What is the difference between the KD field and the KDU field, I wondered. Both hold a session key, encrypted with a key-encrypting key. Flipping back to the definitions section I learned that the computation for the KDU field includes a notarization step. OK, so how do they stipulate that notarization of keys be done? After another iced-tea, two trips to the restroom, and two or three separate moments staring out the window, I had successfully waded through the explanation of notarization contained on pages 28 through 30. It isn’t a lengthy explanation, but I had to be careful to understand it fully and not read anything more into it than was there.
I concluded that notarization is a method for sealing a key with the identities of the intended users of that key. A key is notarized by first blinding the key-encrypting key with a notary seal before using it to encrypt (notarize) the data-encrypting key. The notary seal is a function of the key-encrypting key and the two identities, and is designed such that it is difficult to compute a notary seal without prior knowledge of the key-encrypting key (i.e. it is a one-way function).

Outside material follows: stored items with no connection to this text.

Relaxed structures: Pm-3m NbIr3(110) on Fm-3m ThO2(110)

1 cell of NbIr3(110) on 1 of ThO2(110), with [001] along [1-10]; the film is strained by +1.7% and +1.7% in the plane and −0.6% along its normal. The learned potential PET-MAD placed the film on the substrate, for up to three pairs of terminations. DFT then relaxed up to 6 Å on each side of the interface, with the rest of the substrate held and the rest of the film rigid, and the same atoms of each slab alone.

The interface (15 Ir, 5 Nb, 20 O and 10 Th atoms), relaxed in r2SCAN+rVV10:
50
Lattice="3.9524 0 0 0 5.5896 0 0 0 46.08" pbc="T T F"
O 0 1.472 7.08
O 0 4.104 7.083
Th 1.982 2.789 7.186
Th 0.002 5.585 8.857
O 1.979 1.411 8.982
O 1.977 4.168 8.983
O 3.951 1.395 10.957
Th 1.978 2.793 10.976
O 3.952 4.188 10.955
Th 0 0 12.926
O 1.976 1.397 12.926
O 1.976 4.192 12.926
O 0 1.397 14.902
Th 1.976 2.795 14.902
O 0 4.192 14.902
Th 0 0 16.878
O 1.976 1.397 16.878
O 1.976 4.192 16.878
O 0 1.397 18.855
Th 1.976 2.795 18.855
O 0 4.192 18.855
Th 0 0.003 20.826
O 1.976 1.411 20.84
O 1.976 4.21 20.817
O 0 4.153 22.744
Th 1.976 2.833 22.811
O 0 1.371 22.867
O 1.976 4.446 24.527
Th 3.952 5.56 24.748
O 1.976 1.638 24.938
Nb 1.975 2.031 26.882
Ir 1.975 4.749 27.068
Ir 3.952 0.65 28.082
Ir 3.952 3.338 28.121
Ir 1.975 1.973 29.603
Nb 1.975 4.791 29.579
Ir 3.951 0.585 30.925
Ir 3.951 3.381 30.927
Nb 1.975 1.985 32.298
Ir 1.975 4.78 32.298
Ir 3.951 0.588 33.667
Ir 3.952 3.383 33.663
Ir 1.975 1.987 35.021
Nb 1.976 4.783 35.057
Ir 3.95 0.59 36.376
Ir 3.952 3.379 36.377
Ir 1.977 4.782 37.728
Nb 1.978 1.993 37.846
Ir 0.003 0.618 38.983
Ir 0 3.359 38.983

The strained slab of Pm-3m NbIr3(110) alone (15 Ir and 5 Nb atoms), relaxed in r2SCAN+rVV10:
20
Lattice="3.9524 0 0 0 5.5896 0 0 0 25.6" pbc="T T F"
Nb 1.973 2.041 6.824
Ir 1.972 4.834 6.821
Ir 3.949 0.656 7.908
Ir 3.948 3.42 7.907
Ir 1.973 2.038 9.361
Nb 1.974 4.836 9.397
Ir 3.949 0.645 10.729
Ir 3.949 3.434 10.728
Nb 1.973 2.039 12.107
Ir 1.973 4.835 12.107
Ir 3.949 0.642 13.476
Ir 3.95 3.438 13.472
Ir 1.974 2.041 14.83
Nb 1.974 4.838 14.866
Ir 3.948 0.644 16.185
Ir 3.95 3.433 16.186
Ir 1.976 4.837 17.537
Nb 1.976 2.047 17.655
Ir 0.001 0.672 18.792
Ir 3.951 3.413 18.792

The interface (15 Ir, 5 Nb, 20 O and 10 Th atoms), relaxed in r2SCAN+rVV10:
50
Lattice="3.9524 0 0 0 5.5896 0 0 0 44.8" pbc="T T F"
O 0 1.472 6.501
O 0 4.104 6.504
Th 1.982 2.789 6.607
Th 0.002 5.585 8.278
O 1.979 1.411 8.403
O 1.977 4.168 8.404
O 3.951 1.395 10.378
Th 1.978 2.793 10.397
O 3.952 4.188 10.376
Th 0 0 12.347
O 1.976 1.397 12.347
O 1.976 4.192 12.347
O 0 1.397 14.323
Th 1.976 2.795 14.323
O 0 4.192 14.323
Th 0 0 16.299
O 1.976 1.397 16.299
O 1.976 4.192 16.299
O 0 1.397 18.276
Th 1.976 2.795 18.276
O 0 4.192 18.276
Th 0 0.001 20.24
O 1.976 1.397 20.249
O 1.976 4.193 20.25
O 0 1.392 22.228
Th 1.977 2.797 22.246
O 0 4.202 22.228
O 1.976 1.38 24.142
O 1.976 4.218 24.141
Th 0.001 0.003 24.152
Ir 1.98 1.444 26.257
Ir 1.98 4.156 26.258
Nb 0.002 2.801 27.502
Ir 0.003 0.006 27.564
Ir 1.98 1.413 28.912
Ir 1.98 4.189 28.913
Nb 0.003 0.006 30.241
Ir 0.003 2.801 30.277
Ir 1.98 1.403 31.634
Ir 1.979 4.197 31.638
Ir 0.003 0.006 33.002
Nb 0.003 2.8 33.002
Ir 1.98 1.401 34.373
Ir 1.981 4.196 34.371
Nb 0.002 0.006 35.733
Ir 0.002 2.798 35.74
Ir 1.98 1.414 37.187
Ir 1.98 4.18 37.189
Nb 0.004 2.802 38.299
Ir 0.004 5.588 38.298

The strained slab of Pm-3m NbIr3(110) alone (15 Ir and 5 Nb atoms), relaxed in r2SCAN+rVV10:
20
Lattice="3.9524 0 0 0 5.5896 0 0 0 25.6" pbc="T T F"
Ir 1.982 1.447 6.811
Ir 1.981 4.168 6.811
Nb 0.005 2.808 7.98
Ir 0.006 0.013 8.063
Ir 1.982 1.401 9.434
Ir 1.982 4.214 9.434
Nb 0.005 0.013 10.752
Ir 0.006 2.807 10.783
Ir 1.982 1.41 12.126
Ir 1.981 4.204 12.13
Ir 0.005 0.012 13.495
Nb 0.005 2.806 13.495
Ir 1.982 1.407 14.866
Ir 1.983 4.202 14.864
Nb 0.004 0.012 16.225
Ir 0.004 2.804 16.232
Ir 1.982 1.42 17.68
Ir 1.982 4.186 17.681
Ir 0.006 0.005 18.791
Nb 0.006 2.808 18.792

Relaxed structures: MgTiNi

Films of MgTiNi with (100) faces were cut to different thicknesses. Each has the bulk's composition, and bare surfaces. Indices refer to the conventional cell of the ordered crystal (P4/nmm). The in-plane lattice was held at the bulk's, and all atoms relaxed.

The (100) surface of MgTiNi (P4/nmm), 4.5 Å film, relaxed in r2SCAN (VASP):
9
Lattice="3.0061 0 0 0 10.371 0 0 0 15.9936" pbc="T T F"
Ni 0 3.359 6.327
Ti 0 5.889 6.521
Mg 0 9.029 6.556
Mg 1.503 1.31 7.997
Ti 1.503 4.192 7.997
Ni 1.503 7.216 7.997
Mg 0 9.029 9.438
Ti 0 5.889 9.473
Ni 0 3.359 9.667

The (100) surface of MgTiNi (P4/nmm), 4.5 Å film, relaxed in PBEsol (VASP):
9
Lattice="2.9938 0 0 0 10.327 0 0 0 15.9936" pbc="T T F"
Ni 0 3.34 6.359
Ti 0 5.853 6.508
Mg 0 8.978 6.556
Mg 1.497 1.346 7.997
Ti 1.497 4.22 7.997
Ni 1.497 7.155 7.997
Mg 0 8.978 9.437
Ti 0 5.853 9.485
Ni 0 3.34 9.635

The (100) surface of MgTiNi (P4/nmm), 6.0 Å film, relaxed in r2SCAN (VASP):
12
Lattice="3.0061 0 0 0 10.371 0 0 0 17.4904" pbc="T T F"
Ni 0 3.341 6.415
Ti 0 5.844 6.47
Mg 0 9.111 6.626
Ni 1.503 7.258 7.64
Mg 1.503 1.335 7.769
Ti 1.503 4.206 8.12
Ti 0 6.165 9.37
Mg 0 9.036 9.721
Ni 0 3.113 9.85
Mg 1.503 1.26 10.865
Ti 1.503 4.527 11.02
Ni 1.503 7.03 11.075

The (100) surface of MgTiNi (P4/nmm), 6.0 Å film, relaxed in PBEsol (VASP):
12
Lattice="2.9938 0 0 0 10.327 0 0 0 17.4904" pbc="T T F"
Ni 0 3.356 6.417
Ti 0 5.834 6.484
Mg 0 9.076 6.654
Mg 1.497 1.362 7.733
Ni 1.497 7.219 7.693
Ti 1.497 4.214 8.105
Ti 0 6.113 9.386
Ni 0 3.108 9.798
Mg 0 8.965 9.757
Mg 1.497 1.251 10.836
Ti 1.497 4.493 11.006
Ni 1.497 6.971 11.074

The (100) surface of MgTiNi (P4/nmm), 7.5 Å film, relaxed in r2SCAN (VASP):
15
Lattice="3.0061 0 0 0 10.371 0 0 0 18.9872" pbc="T T F"
Ni 0 3.4 6.41
Ti 0 5.903 6.534
Mg 0 9.063 6.471
Mg 1.503 1.268 7.717
Ni 1.503 7.332 7.786
Ti 1.503 4.215 8.11
Ni 0 2.701 9.494
Ti 0 6.162 9.494
Mg 0 9.162 9.494
Ti 1.503 4.215 10.878
Ni 1.503 7.332 11.201
Mg 1.503 1.268 11.27
Ti 0 5.903 12.453
Mg 0 9.063 12.516
Ni 0 3.4 12.577

The (100) surface of MgTiNi (P4/nmm), 7.5 Å film, relaxed in PBEsol (VASP):
15
Lattice="2.9938 0 0 0 10.327 0 0 0 18.9872" pbc="T T F"
Ni 0 3.362 6.449
Ti 0 5.865 6.53
Mg 0 9.021 6.491
Mg 1.497 1.286 7.751
Ni 1.497 7.269 7.807
Ti 1.497 4.229 8.099
Ni 0 2.784 9.494
Ti 0 6.116 9.494
Mg 0 9.081 9.494
Ti 1.497 4.229 10.888
Mg 1.497 1.286 11.236
Ni 1.497 7.269 11.18
Ni 0 3.362 12.538
Ti 0 5.865 12.457
Mg 0 9.021 12.496

Relaxed point defects in Hf7SiO16 (P1)

Each is one defect in a periodic cell, named by the atoms that it adds and removes. Nearby atoms may have rearranged, and its site needn't be the most stable one. Unless it was free, the lattice is the bulk crystal's, which may come from another functional.

One interstitial Cu atom (CuHf28O64Si4, net moment 1 μB), relaxed in r2SCAN with the lattice free:
97
Lattice="-6.8862 7.3766 0.0681 -7.8354 -7.4249 -0.0396 23.0767 1.082 10.0696" pbc="T T T"
Hf 0.039 0.009 0.065
O -3.923 -1.013 0.706
O -9.321 0.232 0.779
O -5.711 -3.435 0.899
O -11.382 -1.164 0.873
O -7.416 2.167 0.924
O -0.014 2.299 0.937
O -1.756 0.367 0.981
O -5.298 3.959 0.95
O -4.004 1.642 1.142
O -4.411 -5.746 1.158
O -2.513 -3.544 1.322
O -7.883 -1.906 1.267
O -0.456 -1.808 1.342
O -2.263 3.798 1.476
O -6.217 0.067 1.618
O 1.215 0.128 1.698
Hf -2.4 -1.341 2.125
Hf -2.3 -5.576 2.216
Hf -5.771 2.066 2.235
Hf 1.623 2.107 2.244
Hf -1.917 5.887 2.199
Hf -5.819 -1.784 2.279
Hf 1.637 -1.79 2.28
Hf -1.807 1.95 2.325
O -4.077 -1.855 3.164
O 0.959 -3.571 3.278
O 4.972 0.115 3.341
O -0.65 -5.719 3.384
O 3.308 -2.118 3.389
O -2.439 0.265 3.401
O 1.45 3.834 3.43
O -0.188 1.736 3.458
O 4.541 2.548 3.806
O 1.779 -6.26 3.883
O 5.543 -2.584 3.858
O -1.589 -2.363 3.982
O 0.777 -1.12 4.013
O 2.253 1.191 3.974
O 1.043 6.247 4.033
O 4.014 -4.637 4.062
Cu 3.26 3.858 4.444
Si 4.02 -3.053 4.691
Hf 3.422 -6.487 4.987
Hf 0.193 -2.898 4.992
Hf 7.202 -2.863 5.015
Hf 0.516 0.597 5.026
Hf 7.87 0.592 4.984
Hf 3.965 0.972 5.015
Si 5.045 4.866 5.145
O 2.501 -2.94 5.666
O 11.552 -1.035 5.808
O 7.33 -4.726 5.939
O 9.188 -3.019 6.044
O 4.05 -0.866 5.972
O 13.417 0.736 6.039
O 6.07 0.839 5.999
O 8.068 2.689 6.028
O 5.18 -3.216 6.114
O 7.336 -1.331 6.438
O 9.447 0.444 6.394
O 2.043 0.612 6.439
O 6.074 4.327 6.4
O 8.064 6.044 6.504
O 4.069 2.286 6.623
O 11.389 2.132 6.666
Hf 10.129 6.058 7.171
Hf 9.046 -4.762 7.309
Hf 9.428 -1.436 7.333
Hf 6.113 2.401 7.316
Hf 13.398 2.421 7.258
Hf 13.034 -0.958 7.419
Hf 5.533 -0.94 7.376
Hf 9.605 2.475 7.507
O 11.214 -1.616 8.28
O 9.497 4.3 8.321
O 15.115 2.131 8.401
O 11.667 5.82 8.446
O 8.97 -3.113 8.541
O 7.801 2.058 8.481
O 12.757 0.64 8.592
O 5.395 0.696 8.555
O 15.991 -0.581 8.871
O 14.037 5.199 8.902
O 12.014 -4.418 8.978
O 13.593 -2.141 8.985
O 8.499 -0.615 8.961
O 12.494 2.959 9.052
O 17.633 1.659 9.159
O 10.349 1.582 9.287
Si 19.186 1.52 9.819
Hf 15.374 -2.297 9.874
Hf 11.689 -2.712 9.958
Hf 15.707 1.067 10.014
Si 12.007 1.447 9.969
Hf 12.256 4.689 10.011
Hf 15.654 5.098 10.098
Relaxed structures: Li2TaNbO6

A uniaxial stress strained Li2TaNbO6 along [11-20]. Positive strain is tensile. The atoms and the rest of the lattice relaxed, so that the only stress is the imposed one.

Li2TaNbO6 (R3), -1.5% uniaxial strain along [11-20], relaxed in PBEsol (VASP):
10
Lattice="-2.5304 4.4629 -0.0015 -5.0609 -0.0001 -0.0001 2.5306 -1.4891 4.6162" pbc="T T T"
Ta -1.255 2.215 0.113
O -5.338 3.569 1.043
O -0.618 0.696 1.056
O -2.9 2.439 1.053
Li -3.787 0.744 1.721
Nb -1.274 -0.762 2.43
O 0.363 -0.535 3.363
O -2.25 0.587 3.352
O -4.436 2.189 3.366
Li -1.271 2.234 4.073

Li2TaNbO6 (R3), -3% uniaxial strain along [11-20], relaxed in PBEsol (VASP):
10
Lattice="-2.4918 4.477 -0.002 -4.9838 -0.0001 0.0005 2.4914 -1.4946 4.6347" pbc="T T T"
Ta -1.228 2.208 0.111
O -5.264 3.591 1.039
O -0.597 0.7 1.061
O -2.868 2.442 1.055
Li -3.723 0.751 1.742
Nb -1.264 -0.779 2.438
O 0.368 -0.541 3.375
O -2.207 0.599 3.357
O -4.38 2.196 3.381
Li -1.258 2.248 4.1

Li2TaNbO6 (R3), -4.5% uniaxial strain along [11-20], relaxed in PBEsol (VASP):
10
Lattice="-2.4532 4.4938 -0.0045 -4.9068 -0.0001 0.0011 2.4523 -1.5031 4.6535" pbc="T T T"
Ta -1.2 2.202 0.109
O -5.192 3.614 1.034
O -0.578 0.703 1.063
O -2.834 2.447 1.057
Li -3.658 0.759 1.763
Nb -3.709 3.694 2.442
O 0.373 -0.548 3.386
O -2.163 0.611 3.361
O -4.322 2.202 3.392
Li -1.247 2.262 4.126

Li2TaNbO6 (R3), -4.5% uniaxial strain along [11-20], other dimensions held, relaxed in PBEsol (VASP):
10
Lattice="-2.4534 4.4496 0 -4.9068 0 0 2.4534 -1.4832 4.5977" pbc="T T T"
Ta -1.205 2.189 0.109
O -0.563 0.686 1.05
O -2.846 2.41 1.045
O -5.197 3.598 1.027
Li -3.662 0.752 1.749
Nb -1.249 -0.779 2.416
O 0.386 -0.555 3.343
O -2.157 0.627 3.324
O -4.337 2.174 3.351
Li -1.242 2.241 4.08

Relaxed point defects in Ti5N2 (C2/c)

Each is one defect in a periodic cell, named by the atoms that it adds and removes. Nearby atoms may have rearranged, and its site needn't be the most stable one. Unless it was free, the lattice is the bulk crystal's, which may come from another functional.

One interstitial Cu atom (CuN20Ti50), relaxed in r2SCAN with the lattice free:
71
Lattice="-6.6312 -7.5542 -0.058 7.9984 -2.5196 -5.5188 5.2664 -7.5541 5.6298" pbc="T T T"
N 5.705 -6.267 -4.443
Ti 1.034 -9.715 -4.183
N 2.951 -8.849 -3.861
Ti 4.811 -7.896 -3.511
Ti 4.745 -2.848 -3.487
Ti 2.079 -12.208 -2.873
Ti 2.066 -7.281 -2.851
Ti -0.692 -7.836 -2.773
Ti 5.942 -10.411 -2.679
Ti 5.901 -5.311 -2.598
Ti 3.243 -9.737 -2.015
Ti 9.859 -7.23 -1.957
Ti 3.186 -4.729 -1.996
N -1.595 -6.27 -1.759
N 5.07 -13.828 -1.656
N 5.091 -8.809 -1.668
N 5.04 -3.748 -1.645
Ti 6.98 -12.959 -1.352
Ti 0.322 -10.415 -1.373
Ti 6.993 -7.976 -1.375
Ti 0.316 -5.457 -1.363
N 2.244 -11.288 -1.072
N 2.216 -1.224 -1.099
N 8.898 -8.8 -0.986
N 2.227 -6.301 -1.049
Ti -2.623 -9.812 -0.799
Ti -2.553 -4.732 -0.757
Ti 4.089 -12.276 -0.718
Ti 4.088 -7.241 -0.718
Ti 10.749 -9.764 -0.635
Ti 1.363 -12.893 -0.118
Ti 1.375 -7.907 -0.065
Ti -1.499 -7.496 -0.15
Ti 1.376 -2.804 -0.116
Ti 8.008 -15.412 -0.014
Ti 8.008 -10.379 0.031
Ti 5.263 -14.83 0.121
Ti 5.267 -9.804 0.128
Ti -1.401 -2.155 0.098
Ti 5.221 -4.759 0.15
Ti -4.106 -7.898 0.699
Ti 9.16 -12.931 0.831
Ti 2.57 -10.443 0.766
Ti 9.182 -7.897 0.826
Ti 2.488 -5.39 0.794
N 4.389 -16.417 1.126
N 4.4 -11.389 1.131
N -2.272 -8.931 1.053
N 4.358 -6.352 1.129
Ti -0.338 -9.765 1.389
Ti 6.278 -7.217 1.431
Cu -0.325 -6.424 1.375
Ti -0.357 -4.259 1.418
Ti 6.275 -12.276 1.463
N 1.542 -13.897 1.671
N 1.594 -8.944 1.727
N 1.583 -3.751 1.728
N 8.175 -11.4 1.789
Ti 3.376 -12.93 2.048
Ti -3.233 -10.431 2.017
Ti 3.431 -7.935 2.073
Ti 0.674 -12.334 2.702
Ti 7.301 -9.802 2.752
Ti 4.592 -10.403 2.944
Ti 0.818 -7.499 2.923
Ti 4.555 -5.351 2.913
Ti 1.831 -14.812 3.508
Ti 1.925 -9.84 3.568
N 3.727 -8.798 3.917
Ti 5.607 -7.903 4.222
N 0.877 -11.327 4.501

Relaxed structures: Ni3Fe

The crystal structure of Ni3Fe was changed from Pm-3m to Fm-3m, I4/mmm or Pmmn. The composition was held, and the atoms and the lattice relaxed within each structure's symmetry.

Ni3Fe (Pmmn), spin-polarized, relaxed in PBE (Quantum ESPRESSO):
{"group": "Pmmn", "origin": 2, "cell": {"a": 4.059, "b": 5.025, "c": 4.352}, "sites": [["Fe", "2b", 0.25, 0.75, 0.1664], ["Ni", "2a", 0.25, 0.25, 0.1701], ["Ni", "4e", 0.25, 0.5019, 0.6674]]}

Relaxed crystal structures

Li2Ag4In3 (C2/m), relaxed in r2SCAN:
{"group": "C2/m", "cell": {"a": 8.225, "b": 4.667, "c": 8.74, "beta": 91.34}, "sites": [["Li", "4i", 0.3321, 0, 0.7851], ["Ag", "4i", 0.0025, 0, 0.3254], ["Ag", "4i", 0.3342, 0, 0.1021], ["In", "2a", 0, 0, 0], ["In", "4i", 0.3341, 0, 0.4243]]}

K2Ag4In3 (C2/m), relaxed in r2SCAN:
{"group": "C2/m", "cell": {"a": 8.267, "b": 4.828, "c": 13.237, "beta": 89.27}, "sites": [["K", "4i", 0.3398, 0, 0.7696], ["Ag", "4i", -0.0125, 0, 0.3976], ["Ag", "4i", 0.333, 0, 0.0186], ["In", "2a", 0, 0, 0], ["In", "4i", 0.3257, 0, 0.4358]]}

Li2Au4In3 (C2/m), relaxed in r2SCAN:
{"group": "C2/m", "cell": {"a": 8.825, "b": 4.358, "c": 8.825, "beta": 101.36}, "sites": [["Li", "4i", 0.3282, 0, 0.7886], ["Au", "4i", 0.0191, 0, 0.33], ["Au", "4i", 0.3374, 0, 0.1006], ["In", "2a", 0, 0, 0], ["In", "4i", 0.3385, 0, 0.4184]]}

Na2Cu4In3 (C2/m), relaxed in r2SCAN:
{"group": "C2/m", "cell": {"a": 8.03, "b": 4.575, "c": 8.733, "beta": 91.28}, "sites": [["Na", "4i", 0.3309, 0, 0.7779], ["Cu", "4i", 0.0082, 0, 0.3639], ["Cu", "4i", 0.3328, 0, 0.084], ["In", "2a", 0, 0, 0], ["In", "4i", 0.338, 0, 0.4023]]}

Na2Ag4In3 (P-3m1), relaxed in r2SCAN:
{"group": "P-3m1", "cell": {"a": 4.862, "c": 9.025}, "sites": [["Na", "2d", "1/3", "2/3", 0.2204], ["Ag", "2c", 0, 0, 0.3393], ["Ag", "2d", "1/3", "2/3", 0.9008], ["In", "1a", 0, 0, 0], ["In", "2d", "1/3", "2/3", 0.5816]]}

As I was writing down the basic protocol for the Key Translation Center environment, I was struck by how useful a key translation service might be to an outside attacker. The “translation” process involves accepting a key that has been encrypted by one key-encrypting key and returning the same key encrypted with the key-encrypting key of the requestor’s choice. How convenient! This is exactly the sort of thing that encrypting the key is supposed to protect against! If anybody can ask to have a key encrypted using any other key, then what protection does it afford? In affect, any member of the network can ask the key translation center to encrypt any key-sized collection of bits using the secret key known only to the translation center and some other member. The Key Translation Center is an encrypting service, using other people’s keys!